Problem requirements —
Using the passage on the Second Amendment, please say whether each of these statements agrees with it, answering yes or no and quoting the deciding words exactly: (a) the Seventh Circuit struck down the assault-weapons ban in Highland Park; (b) Judge Frank Easterbrook wrote the opinion that Thomas and Scalia condemned; (c) fowling pieces resembled muskets more than shot guns.
[[ Source passage open ]]
Since its controversial pair of gun-rights decisions—District of Columbia v. Heller (2007) and McDonald v. City of Chicago (2010)—the Supreme Court has refused to take another Second Amendment case. Heller and McDonald cast aside more than 75 years of established precedent to hold that individual citizens have a right to bear arms for personal use. Scholars and judges on the left and right have attacked the two decisions as incoherent and historically dishonest. And lower courts have now heard more than a thousand cases generated by the confusion Heller wrought.
One such case was Friedman v. City of Highland Park. At issue was whether an Illinois city could maintain an ordinance banning the possession of military-style assault weapons and large-capacity magazines within city limits. In April, the Seventh Circuit upheld Highland Park’s assault-weapons ban, and the case was submitted for Supreme Court review. In October, the Court rejected the case despite a vigorous dissent by Justices Clarence Thomas and Antonin Scalia. That dissent attacked the Seventh Circuit’s “crabbed” reading of Heller as an attempt to “eviscerate” the Second Amendment and consign it “to a second-class right.”
The opinion they condemned was written by Judge Frank Easterbrook, a highly regarded conservative jurist. But then there is nothing conservative about Thomas and Scalia’s vision of the Constitution. Their theory of gun rights is downright radical—and would have shocked the framers of the Second Amendment.
Thomas and Scalia write that the government is essentially powerless to prohibit or restrict weapons in “common use.” “The right to keep and bear arms,” they wrote, “is defined not by what the militia needs, but by what private citizens commonly possess.” This common-use formulation has no foundation in the text, structure, or history of the Second Amendment. In fact, this view gives gun makers—not legislatures, or even courts—the power to determine public policy on guns. Which is exactly why the Founders would have spurned it.
What’s more, Scalia and Thomas define “common use” so broadly as to be virtually meaningless. In the Friedman dissent, Scalia and Thomas argue that “[r]oughly five million Americans own AR-style semiautomatic rifles.” But the stock of weapons in United States likely exceeds 300 million—meaning that if a specific style of weapon constitutes less than 2 percent of the weapons in circulation, it is “common.”
The larger problem with a market-driven theory of gun policy is that it is the opposite of the Founders’ intent as well as the plain meaning of the text. The Second Amendment was not designed to hobble government regulation. At the time, men arrived for military service already armed with guns the government required them to purchase. Contrary to Thomas and Scalia, the law did not countenance Americans simply showing up with whatever weapons they owned—that is, what was in common use. Without specific regulations and instead following common use or preference, most Americans would likely have shown up for active duty with fowling pieces, which were more like shot guns than muskets, because these were better suited for putting food on the table. In other words, the Founders recognized that if left to the free market and people’s own preferences, America’s militias would be prepared to hunt turkeys, not fight a powerful European standing army. A reliance on the market could have cost America its freedom. The various militia regulations enacted by states in the colonial period and after the adoption of the Second Amendment specified what weapons were required to meet the legal obligation of citizens to serve in the militia. Failing to report to the militia properly armed with the right weapon could result in fines. If the Founders had understood the Second Amendment in the way Scalia and Thomas suggest, the United States would likely have lost the American Revolution.
[[ Source passage closed ]]
[[ Data extract open ]]
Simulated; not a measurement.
{"formula": "Ac2MgFeO6", "space_group": "C2/m", "property": "electric field gradients and quadrupole couplings", "method": {"name": "r²SCAN+U (U = 2.5 eV on Fe)", "program": "dft", "known_error": "In our tests on 74 crystals, none a known magnet or with a U, 83 quadrupole couplings lay typically 10% from the measured ones, but small ones can be far off, and in four salts with nearly degenerate d orbitals Fe's Mössbauer splittings were mostly 1.6 to 3 times too large."}, "notes": ["The gradients are for atoms at rest. Vzz is the tensor's principal value of largest size. A coupling is the size of eQVzz/h, for the isotope's tabulated quadrupole moment Q (Stone, IAEA, INDC(NDS)-0833, 2021). A site's number counts its element's sites in the structure's order.", "We haven't compared a gradient at Ac with measurement, so the known error doesn't cover it.", "The gradients are those of the magnetic state, whose order, uneven filling of the orbitals or slight distortion can give a site a gradient or an asymmetry that the structure's symmetry forbids. Where it makes a site's atoms differ, the largest is given. An NQR line leaves out the hyperfine field of that order, which would split it.", "The values leave out spin–orbit coupling.", "The remaining notes are on the crystal's structure and ground state.", "In our tests on oxides, the gap in r²SCAN with a U missed measured ones by 0.5 eV on average, and was about as often too wide as too narrow.", "r²SCAN+U can choose the wrong magnetic order, or give one to a crystal that really has none."], "caution": "The crystal's structure or ground state is in some doubt; see the notes after the results.", "values": {"sites": {"Mg": {"Vzz_1e21_V_per_m2": -1.36, "asymmetry": 0.13, "Vzz_axis": "towards a neighbouring O", "isotope": "25Mg", "quadrupole_coupling_size_MHz": 6.53, "highest_NQR_line_MHz": 1.95}, "Fe": {"Vzz_1e21_V_per_m2": -0.67, "asymmetry": 0.47}, "Ac": {"Vzz_1e21_V_per_m2": 10.9, "asymmetry": 0.54}, "O1": {"Vzz_1e21_V_per_m2": 2.11, "asymmetry": 0.43, "isotope": "17O", "quadrupole_coupling_size_MHz": 1.31, "highest_NQR_line_MHz": 0.379}, "O2": {"Vzz_1e21_V_per_m2": 6.72, "asymmetry": 0.16, "isotope": "17O", "quadrupole_coupling_size_MHz": 4.16, "highest_NQR_line_MHz": 1.24}}}, "structure": {"cell": {"a": 9.8, "b": 5.512, "c": 5.56, "beta": 123.83}, "sites": [["Mg", "2a", 0, 0, 0], ["Fe", "2d", 0, 0.5, 0.5], ["Ac", "4i", 0.249, 0, 0.7484], ["O", "4i", 0.2464, 0, 0.2026], ["O", "8j", 0.0225, 0.2607, 0.2853]], "relaxed_in": "r²SCAN+U (U = 2.5 eV on Fe)", "starting_structure": "a calculated one from the Alexandria database"}, "ground_state": {"method": "r²SCAN+U", "program": "dft", "energy_above_hull_meV_per_atom": 0, "magnetic_order": "ferromagnetic", "kind_of_order_is_decided_in_this_method": false}, "notes_on_the_results": {"notes": ["The remaining notes are on the crystal's structure and ground state.", "The magnetic order is undecided, since the lowest states are too close to rank with confidence.", "The electrons with a U may settle in several states, and this is the lowest that a search found in this cell."]}, "run_times": {"this_property": ["r²SCAN+U single point with electric field gradients (10 atoms, 300 k-points, spin-polarised): 27 s on 16 vCPUs (Intel Xeon)."]}}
[[ Data extract closed ]]
Completed task —
(a) No: "the Seventh Circuit upheld Highland Park’s assault-weapons ban".
(b) Yes: "The opinion they condemned was written by Judge Frank Easterbrook".
(c) No: "fowling pieces, which were more like shot guns than muskets".